Brief: Copying exactly, give the lines in the material below from the one with "tetragonal TiRh₄Zn₂Ge in" to the one with "rhombohedral PtAu₂Sn₃ in", ends included, and nothing besides.

BEGIN

Simulation summary

orthorhombic Sr₂Pt₂GaAl in Ibam | r2SCAN | lattice constant a: 6.304 Å | lattice constant b: 14.07 Å | lattice constant c: 6.308 Å | density: 7.861 g/cm³ | mean distance to the nearest neighbour: 2.795 Å | shortest distance between two atoms: 2.537 Å
monoclinic Sn₂Se₃ in Cc | r2SCAN | lattice constant a: 7.596 Å | lattice constant b: 11.86 Å | lattice constant c: 7.856 Å
trigonal Mo₃SnS₆Se₂ in P3m1, germanium on the tin site, 1 in 4 | r2SCAN+rVV10 | lattice constant a: 3.294 Å | lattice constant c: 25.29 Å | mean distance from the doped site to its 6 nearest neighbours: 2.811 Å | change in volume per atom: 0.251 %
rhombohedral CaYTeSe in R3m | r2SCAN | lattice constant a: 4.238 Å | lattice constant c: 21.29 Å | density: 5.049 g/cm³ | mean distance to the nearest neighbour: 2.970 Å | shortest distance between two atoms: 2.925 Å
tetragonal EuGa₂Al₂ in I4/mmm | PBEsol | lattice constant a: 4.221 Å | lattice constant c: 10.90 Å | density: 5.904 g/cm³ | mean distance to the nearest neighbour: 2.662 Å | shortest distance between two atoms: 2.453 Å [experiment: a = 4.33, c = 10.925 Å (tetragonal ordered BaAl4-type, Al on 4d and Ga on 4e, 90 K, single crystal X-ray diffraction)]
Sr2Au3Bi in Fmmm | r2SCAN | lattice constant a: 8.230 Å | lattice constant b: 9.703 Å | lattice constant c: 16.71 Å
ZrNb3Fe8 in R3m | r2SCAN | lattice constant a: 4.912 Å | lattice constant c: 24.09 Å
monoclinic KPO₂H₂ in C2/c, silicon on the phosphorus site, 1 in 4 | HSE06 | lattice constant a: 7.398 Å | lattice constant b: 7.522 Å | lattice constant c: 7.283 Å | mean distance from the doped site to its 4 nearest neighbours: 1.555 Å | change in volume per atom: 1.287 %
zircon-type GdVO₄, germanium on the oxygen site, 1 in 24 | PBEsol | lattice constant a: 7.191 Å | lattice constant c: 6.484 Å | mean distance from the doped site to its nearest neighbour: 1.969 Å | change in volume per atom: 3.088 %
zinc-blende InSb, palladium on the indium site, 1 in 16 | r2SCAN | lattice constant a: 6.514 Å | mean distance from the doped site to its 4 nearest neighbours: 2.596 Å | change in volume per atom: -1.975 %
tetragonal WMoRhAl₅ in P4/mmm, cadmium on the aluminum site (next to 6 Al, 2 Mo, 2 Rh and 2 W), 1 in 20 | r2SCAN | lattice constant a: 3.827 Å | lattice constant c: 8.170 Å | mean distance from the doped site to its 12 nearest neighbours: 2.809 Å | change in volume per atom: 1.028 %
PtSnNb₂S₈, isolated sheet | r2SCAN | lattice constant a: 3.515 Å | lattice constant b: 12.30 Å | height between the outermost atoms: 3.164 Å
tetragonal YPd₂Si₂ in I4/mmm | r2SCAN | lattice constant a: 4.131 Å | lattice constant c: 9.941 Å | density: 7.008 g/cm³ | mean distance to the nearest neighbour: 2.539 Å | shortest distance between two atoms: 2.324 Å [experiment: a = 4.128, c = 9.857 Å (powder, X-ray diffraction)]
monoclinic Ti₈C₃N₄ in C2/m | r2SCAN | lattice constant a: 8.526 Å | lattice constant b: 8.538 Å | lattice constant c: 6.026 Å
triclinic Ga₈Se₃S₅ in P1 | r2SCAN+D3(BJ) | lattice constant a: 3.646 Å | lattice constant b: 6.314 Å | lattice constant c: 16.19 Å
Co3AsO8 in R-3m | r2SCAN | lattice constant a: 5.588 Å | lattice constant c: 13.68 Å
monoclinic In₅AlP₄As₂ in Pm | r2SCAN | lattice constant a: 5.896 Å | lattice constant b: 4.174 Å | lattice constant c: 12.51 Å
tetragonal TiRh₄Zn₂Ge in P4/mmm, aluminum on the germanium site, 1 in 4 | r2SCAN | lattice constant a: 4.219 Å | lattice constant c: 6.098 Å | mean distance from the doped site to its 8 nearest neighbours: 2.605 Å | change in volume per atom: -0.203 %
lithium niobate-type MgTiO₃, silver on the magnesium site, 1 in 8 | r2SCAN | lattice constant a: 5.102 Å | lattice constant c: 13.78 Å | mean distance from the doped site to its 6 nearest neighbours: 2.252 Å | change in volume per atom: 1.772 %
rhombohedral PtAu₂Sn₃ in R3̄c, indium on the tin site, 1 in 12 | r2SCAN | lattice constant a: 7.323 Å | lattice constant c: 16.89 Å | mean distance from the doped site to its 6 nearest neighbours: 2.826 Å | change in volume per atom: -0.231 %
Y3ScIn4N8 in Cm, Cd substituting for In (site 3 of 4), 1 in 8 | r2SCAN | lattice constant a: 21.85 Å | lattice constant b: 3.370 Å | lattice constant c: 5.792 Å | mean distance from the doped site to its 6 nearest neighbours: 2.447 Å | change in volume per atom: 0.328 %
monoclinic ZrTi₂TaN₄ in P2/m, fluorine on the nitrogen site (next to 2 Ta, 3 Ti and 1 Zr), 1 in 16 | r2SCAN | lattice constant a: 5.371 Å | lattice constant b: 3.108 Å | lattice constant c: 5.375 Å | mean distance from the doped site to its 6 nearest neighbours: 2.429 Å | change in volume per atom: 1.685 %
chalcopyrite CdGeAs₂ in I4̄2d, chromium on the germanium site, 12.5% Cr | r2SCAN | lattice constant a: 5.976 Å | lattice constant c: 11.29 Å | mean distance from the doped site to its 4 nearest neighbours: 2.397 Å | change in volume per atom: -0.418 %
monoclinic GaAl₃N₄ in P2₁, silicon on the gallium site, 1 in 4 | r2SCAN | lattice constant a: 5.396 Å | lattice constant b: 5.053 Å | lattice constant c: 6.226 Å | mean distance from the doped site to its 4 nearest neighbours: 1.785 Å | change in volume per atom: -0.320 %
tetragonal Ti₂VCN₂ in I4/mmm, nickel on the vanadium site, 1 in 5 | r2SCAN | lattice constant a: 2.949 Å | lattice constant c: 12.94 Å | mean distance from the doped site to its 6 nearest neighbours: 2.140 Å | change in volume per atom: 0.411 %
MgMnHfSe4 in Imma, Bi substituting for Mn, 1 in 4 | r2SCAN | lattice constant a: 7.967 Å | lattice constant b: 7.801 Å | lattice constant c: 11.32 Å | mean distance from the doped site to its 6 nearest neighbours: 2.889 Å | change in volume per atom: 2.179 %
monoclinic MgCd₃SSe₃ in Cm, gallium on the magnesium site, 1 in 4 | r2SCAN | lattice constant a: 15.73 Å | lattice constant b: 4.265 Å | lattice constant c: 7.398 Å | mean distance from the doped site to its 4 nearest neighbours: 2.520 Å | change in volume per atom: 0.361 %
hexagonal Mn3Ge in P63/mmc, Mg substituting for Ge, 1 in 6 | r2SCAN | lattice constant a: 5.422 Å | lattice constant c: 4.365 Å | mean distance from the doped site to its 12 nearest neighbours: 2.749 Å | change in volume per atom: -1.112 %
trigonal Hf₆C in P3̄1m | r2SCAN | lattice constant a: 5.598 Å | lattice constant c: 5.200 Å
CaMn2SnO6 in R3 | HSE06 | lattice constant a: 5.257 Å | lattice constant c: 14.57 Å
tetragonal ScSbSe in P4/nmm | r2SCAN | lattice constant a: 3.858 Å | lattice constant c: 9.830 Å | density: 5.577 g/cm³ | mean distance to the nearest neighbour: 2.804 Å | shortest distance between two atoms: 2.726 Å
chalcopyrite AgGaS₂ in I4̄2d | r2SCAN | lattice constant a: 5.757 Å | lattice constant c: 10.39 Å [experiment: a = 5.75, c = 10.29 Å (chalcopyrite, 298 K)]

END

Expected output:
tetragonal TiRh₄Zn₂Ge in P4/mmm, aluminum on the germanium site, 1 in 4 | r2SCAN | lattice constant a: 4.219 Å | lattice constant c: 6.098 Å | mean distance from the doped site to its 8 nearest neighbours: 2.605 Å | change in volume per atom: -0.203 %
lithium niobate-type MgTiO₃, silver on the magnesium site, 1 in 8 | r2SCAN | lattice constant a: 5.102 Å | lattice constant c: 13.78 Å | mean distance from the doped site to its 6 nearest neighbours: 2.252 Å | change in volume per atom: 1.772 %
rhombohedral PtAu₂Sn₃ in R3̄c, indium on the tin site, 1 in 12 | r2SCAN | lattice constant a: 7.323 Å | lattice constant c: 16.89 Å | mean distance from the doped site to its 6 nearest neighbours: 2.826 Å | change in volume per atom: -0.231 %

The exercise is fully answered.